What is needed
Starting at the line that contains "AuMn2NiO4 (gold manganese", repeat each line exactly until the records end, keeping both the first and the last.

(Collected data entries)
DFT results

crystal, symmetry, case, measured, functional, remark, result
CuGaBr4 (copper gallium bromide), C2/m, -1% strain applied along the [010] axis, -, PBE+D3(BJ), -, total energy per atom referenced to zero strain 0.611 meV atom⁻¹
TaWC (tantalum tungsten carbide), P3m1, -, -, PET-OMat-S (machine-learned potential), without LO-TO splitting, highest phonon wavenumber at q = 0 (without LO–TO splitting) 652 cm^-1
HfSiO4, R-3m, -, "HfSiO4 (I41/amd): formation enthalpy = -2050 kJ/mol (powder, 298 K, drop solution calorimetry)", r2SCAN, -, formation enthalpy -2.70 eV/atom
PbSi2Ge3, C2221, -, -, MACE-MPA-0 (machine-learned potential), -, formation enthalpy 0.16 eV/atom
Ca2SbTaO6, P4/mmm, -, -, r2SCAN, -, density 5.724 g/cm³; nearest-neighbor distance averaged over all atoms 2.189 angstrom; lattice constant a 4.111 angstrom; lattice parameter c 8.221 angstrom; mean Ca-site bond distance (CN = 12) 2.908 angstrom
La-Cr-Ni compound La2Cr7Ni, I41md, -, -, PBE, -, net spin moment 0.00 μB/atom
Pb4HgSe5 (lead mercury selenide), I4/mmm, -, -, PBEsol, doubtful, N(E) within ~0.2 eV of EF 0.078 states/eV per atom
SnCO4, P2, -, -, SevenNet-0 (machine-learned potential), without LO-TO splitting, highest phonon wavenumber at q = 0 (without LO–TO splitting) 1348 cm^-1
Nb-Ni-Ag compound Nb2Ni3Ag, R-3m, -, -, PBE, -, net spin moment 0.27 μB/atom
Ba2LaRuO6 (barium lanthanum ruthenium oxide), P-1, "+2% strain along the [100] axis, no transverse cell relaxation", -, PBEsol, -, nearest-neighbor distance averaged over all atoms 2.157 angstrom; min. Ru–1NN distance 1.960 angstrom; longest Ru–X distance (X = first-shell neighbor) 1.966 angstrom
Ba2SrTi3O9 (barium strontium titanium oxide), P4mm, -, -, PBE, -, formation enthalpy -3.11 eV/atom
Ag2ClI, Amm2, -, -, PBE, doubtful, N(E) within ~0.2 eV of EF 0.027 states/eV per atom
PbHgBr4, -, "sheet, on the lattice of CdHgBr4", -, PBEsol, -, calculated Eg (direct) 2.277 eV
BeZn4S5 (beryllium zinc sulfide), I-4m2, -, -, LAK, -, calculated band-gap energy 3.48 eV
ordered Cd0.875Hg0.125S, Cm, "+2% (010) biaxial strain, out-of-plane dimension fixed", -, LDA, -, calculated Eg (direct) 0.750 eV
ferroelectric orthorhombic hafnia, -, -, HfO2 (P21/c): volume = 11.53 Å³/atom (diffraction), PBEsol, -, volume per atom 11.0 Å³ per atom
CuCo2AuSn2, P-3m1, -, -, r2SCAN, doubtful: it includes the strain energy of another functional's geometry, formation enthalpy 0.24 eV/atom
L12 MnNi3, -, biaxially strained by -2.25% in the (001) plane, unstrained MnNi3 (Pm-3m): volume = 11.60 Å³/atom (diffraction), MEAM (force field), -, volume per atom 11.1 Å³ per atom
Ge2BiSbTe5, Cm, -, -, PBEsol, -, volume per atom 30.5 Å³ per atom
MoSe2 (molybdenum diselenide), -, nanosheet, -, MS2, -, ionization potential (IP) 5.47 eV
CdHgZnTe3 (cadmium mercury zinc telluride), P3m1, -, -, PBE, -, formation enthalpy -0.34 eV/atom
hexagonal cadmium sulphide, -, -, band gap = 2.42 eV (bulk), PW91, -, calculated band-gap energy 1.16 eV
Si5C3, P-43m, -, -, PBEsol+D3, -, softest optical mode frequency at q = 0 (negative if unstable) 238.8 cm^-1
Ca3ZnO4 (calcium zinc oxide), Imm2, -, -, rigid-ion Morse (force field), doubtful: it relaxed to a cell whose proportions differ from the given one's by over 8%, volume per atom 15.3 Å³ per atom
ordered Ga0.75Al0.25As, P3m1, +1.5% strain applied along the [0001] axis, -, MACE-MPA-0+D3(BJ) (machine-learned potential), -, softest optical mode frequency at q = 0 (negative if unstable) 50.09 cm^-1
TaVRu2, P4/mmm, -2.25% biaxial strain in the (001) plane, -, PBEsol, -, volume per atom 14.1 Å³ per atom
SrHCl, P4/nmm, -, -, PBE+D3(BJ), -, softest optical mode frequency at q = 0 (negative if unstable) 100.2 cm^-1; ⟨ε∞⟩ 3.584; polarization-averaged long-wavelength refractive index 1.893; ne − no -0.002
NaCrO2 (sodium chromite), C2/m, "+3% (001) biaxial strain, out-of-plane dimension fixed", -, PBEsol, -, directional harmonic mean hole mass ⟨1/mh*⟩⁻¹ 2.458 m₀; maximum spin magnetic moment on a single atom 2.736 Bohr magnetons; total energy per atom referenced to zero strain 17.46 meV atom⁻¹; average of the two in-plane principal stresses (tension taken as positive) 9.225 GPa
ordered InGa0.5Al0.5O3, R3, -, -, HSE03, -, calculated Eg (direct) 3.751 eV
Hg3B2Ge3C2, P-6m2, -, -, LDA, -, N(E) within ~0.2 eV of EF 0.283 states/eV per atom
AuMn2NiO4 (gold manganese nickel oxide), Pmmm, -, -, LDA, -, net spin moment 1.09 μB/atom
NaBiTi2O6 (bismuth sodium titanate), P4mm, -, -, PW91, doubtful, directional harmonic mean hole mass ⟨1/mh*⟩⁻¹ 1.544 m₀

Result of this task
AuMn2NiO4 (gold manganese nickel oxide), Pmmm, -, -, LDA, -, net spin moment 1.09 μB/atom
NaBiTi2O6 (bismuth sodium titanate), P4mm, -, -, PW91, doubtful, directional harmonic mean hole mass ⟨1/mh*⟩⁻¹ 1.544 m₀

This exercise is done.